But, I got lucky - I got Dave. (And yes, his name was almost certainly actually Dave; he sounded as Midwestern as I do). I explained the problem. He walked me through a few things, agreed that it seemed stupid there was no WPS button on the new router. We tried a BUNCH of stuff and again I felt bad taking up his time but then again, I guess that's his job.

Finally, he said, "Well, if you're willing to try it, you can uninstall and reinstall the printer, that might fix the problem of the computer acting like the printer is off." We did that. He had me re-run the wizard. It hung up but asked if I wanted to try to 'redetect'

"Oh, good, good," said Dave. "All you have to do now is turn the printer off, then turn the router off, then turn the router back on and then the printer. That should do it"

He stayed on the line (again, I felt bad about it, but at least I was being more polite to him than some of his callers? So maybe spending an extra 10 minutes helping me was better than moving on to the next person who might be a jerk to him?).

I turned the printer off (no great loss there). Turned the router off. Waited a moment. And you better BELIEVE I held my breath upon turning it back on, praying the little lights would all light back up, because at this point my trust in technology was sorely shaken.

They came on.

I turned the printer on.

The wizard finished wizarding.

"Okay, now try printing something," Dave said.

I opened my last week's Sunday school lesson (the first thing to hand) and tried.

It printed. Success. I thanked Dave for all his help and patience, and signed off, but yeah....it took from about 2:30 until *just before five p.m.* to do that. So, not going back to school to work on stuff this afternoon.

Oh, and incidentally, in the chain of waiting to be connected or for stuff to happen? I figured out how to rename my home network "Logins and Messy-Na" so at least there's THAT.

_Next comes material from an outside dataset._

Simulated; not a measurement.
{"film": "Ir", "face": "Ir(111)", "precursor": "Ir(CH2CHCHCH2)Cp", "co_reactants": ["(CH3)2NNH2"], "abbreviations": {"CpH": "cyclopentadiene, C5H6", "Cp": "cyclopentadienyl, C5H5"}, "about": "A calculated cycle of thermal atomic layer deposition (ALD), in growth on one face of the film itself, so it says nothing of nucleation on another material. Its values are calculated, and use a measurement only where they say so. The precursor and the process may never have been tried, and volatility wasn't calculated. * marks an adsorbed species, (g) a gas and (s) a solid. Formulas show which atoms are joined, and no multiple bonds.", "caveat": "In rev-vdW-DF2's tests of this slab with Cl, CO and an adatom, a finer k-mesh than the energies' moved an energy of adsorption by up to 0.02 eV (1.0%), a wider cell (where the site was the same) by 0.05 eV (2.3%), and more held layers by 0.06 eV (2.9%), where the percentages are of those energies' mean size.", "series": ["Thermal ALD on Ir(111) with (CH3)2NNH2, in which the metal's precursor changes", "Thermal ALD on Ir(111) from Ir(CH2CHCHCH2)Cp, in which the co-reactant changes", "Thermal ALD from Ir(CH2CHCHCH2)Cp and (CH3)2NNH2, in which the film or its face changes"], "conditions": "Ir(CH2CHCHCH2)Cp at 10 Pa for 2 s, then (CH3)2NNH2 at 100 Pa for 10 s, each followed by 5 s in vacuum.", "method": {"slab": "The slab was cut from the crystal at rev-vdW-DF2's lattice (a = 3.859 Å), and is 11.1 Å thick, with its lowest 67% of atoms held.", "dft": "Plane-wave PAW DFT in our DFT code. Each adsorbed fragment and each step was calculated alone on a slab about 11 to 14 Å wide. Learned potentials proposed poses and paths, and rev-vdW-DF2 gave the structures and the adsorbates' harmonic vibrations. r²SCAN+rVV10, optB88-vdW and RPBE are single points on those. optB88-vdW is close kin to rev-vdW-DF2, so their agreement shows little. RPBE has no dispersion, and can leave a molecule unbound on those structures, which acts as a false barrier to its landing, so its kinetics means little for bulky precursors.", "network": "The steps were listed by rule: the loss of each ligand, the scissions of small fragments, chosen transfers of H and of ligands, and the ways to volatile products. A step outside that list may be faster. A metal complex or silane that any of our cycles doses is taken only in the pose in which it lands, even where a step makes it on the face. Some have a form that is lower by 0.2 to about 2 eV, so such a step can be far too slow. A larger ligand breaks down only by the one or two routes that a rough search with the learned potential PET-MAD found easiest, and takes H in one order. That choice matters: for one Ru precursor, adding other cycles' carbon fragments cut the growth 7 to 600 times, and the precursor's own deposition thousands of times.", "rates": "Harmonic transition-state theory, on the adsorbates' own modes less a saddle's lowest, with those under 50 cm⁻¹ raised to that, and ideal gases with their full entropy. There's no tunnelling, and equivalent paths count once. Diffusion and a molecule's landing in its adsorbed state are assumed to have no barrier. An atom joins or leaves a solid, with no barrier, as a bare adatom. On a flat face a lone one usually lies well above the solid, so the last ligand may leave more easily at a real step or island. A metal atom can also do so with one of the face's O, as at a kink, and in a further run with one halogen. Either can give etching, which may or may not be real. Where DFT's layers of a compound film's own elements, or of Al or Zn, gather into islands, atoms also pass straight between those and the solids, which can speed etching as well as growth, though a step's values are a lone adatom's. Other atoms first have to leave theirs.", "simulation": "Our own mean-field rate equations, with 15 sites a nm² and nothing fitted to measurements, ran from the clean face until the cycles repeated, or for 20 to 100 cycles. A longer run, or shorter time steps, can change an outcome, even one that isn't marked as still changing. By-products never return, one with a metal, Si or B but no C or H leaves no faster than its vapour pressure in that functional allows (where it isn't also a reactant, and the calculated solids and 100 Pa of O2 can make it up; RPBE's is often many powers of ten above the others', and can give false etching), and the face keeps its structure. In a cycle, residues stay on top and block the face, and a solid that their chemical potentials favour is only noted. The precursor was also run by itself, on the steps that all its cycles on this face share, and once more with its metal's carbides, nitrides, oxides and phosphides free to grow and one atomic layer of the film within reach. Any carbon of its own can also become graphite, with no barrier, in a third such run, and in no other. No other solid has a surface of its own, so the model can miss the growth of an oxide that ends a real window.", "crowding": "A fragment's binding weakens as in DFT's layers of it, or of one with the same two or more atoms other than H, and steeply beyond the densest, which a small cell can make too sharp for a large ligand. Any other, and NH3, is raised by the layer's spreading pressure times its van der Waals footprint, and if it's volatile by at most its binding. A gas with a calculated vapour pressure counts as volatile above 1e-4 Pa, a sharp switch that can itself set an onset. A metal complex's saddle is raised as its reactants are, and any other by the mean of its two sides. There are no hydrogen bonds between unlike species, so NH3 and H2O are hindered too much. In 267 of our rev-vdW-DF2 calculations of a fragment or a saddle in a layer of another, made after this rule was chosen, the mean rise was 0.60 eV, and 0.93 eV by this rule, whose mean error was 0.45 eV (68% of the rises' mean size). 67% of those layers were of O, H, NH or Cp, and 89% on pure metals. A full layer can jam, since a step's products need their whole size in it, which can give a false lack of growth. Growth can be very sensitive to those sizes: making one residue 7% smaller cut one cycle's a hundredfold, and giving fragments that differ only in H their own sizes, in place of one, moved some onsets by over 200 K, in several functionals alike. The model also assumes that H crowds only H, that bare metal atoms crowd only each other, that a co-reactant's own O, N, halogen, Si, B, Al or Zn species crowd only each other (but for O beside a halide or oxide precursor), and that all the rest crowd each other. In DFT's layers those groups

I'd feel really proud of myself for powering through and getting everything set up (with help), but I'm just sort of tired and bummed-out now so it's hard to feel *too* joyful about it...this is often the case with anything that is a hard slog; it's harder for me to be happy over accomplishing something that is hard-won for me than something that comes easily.


1 comment:

purlewe said...

I am thrilled it worked. Less thrilled about how long it took, but THRILLED it worked.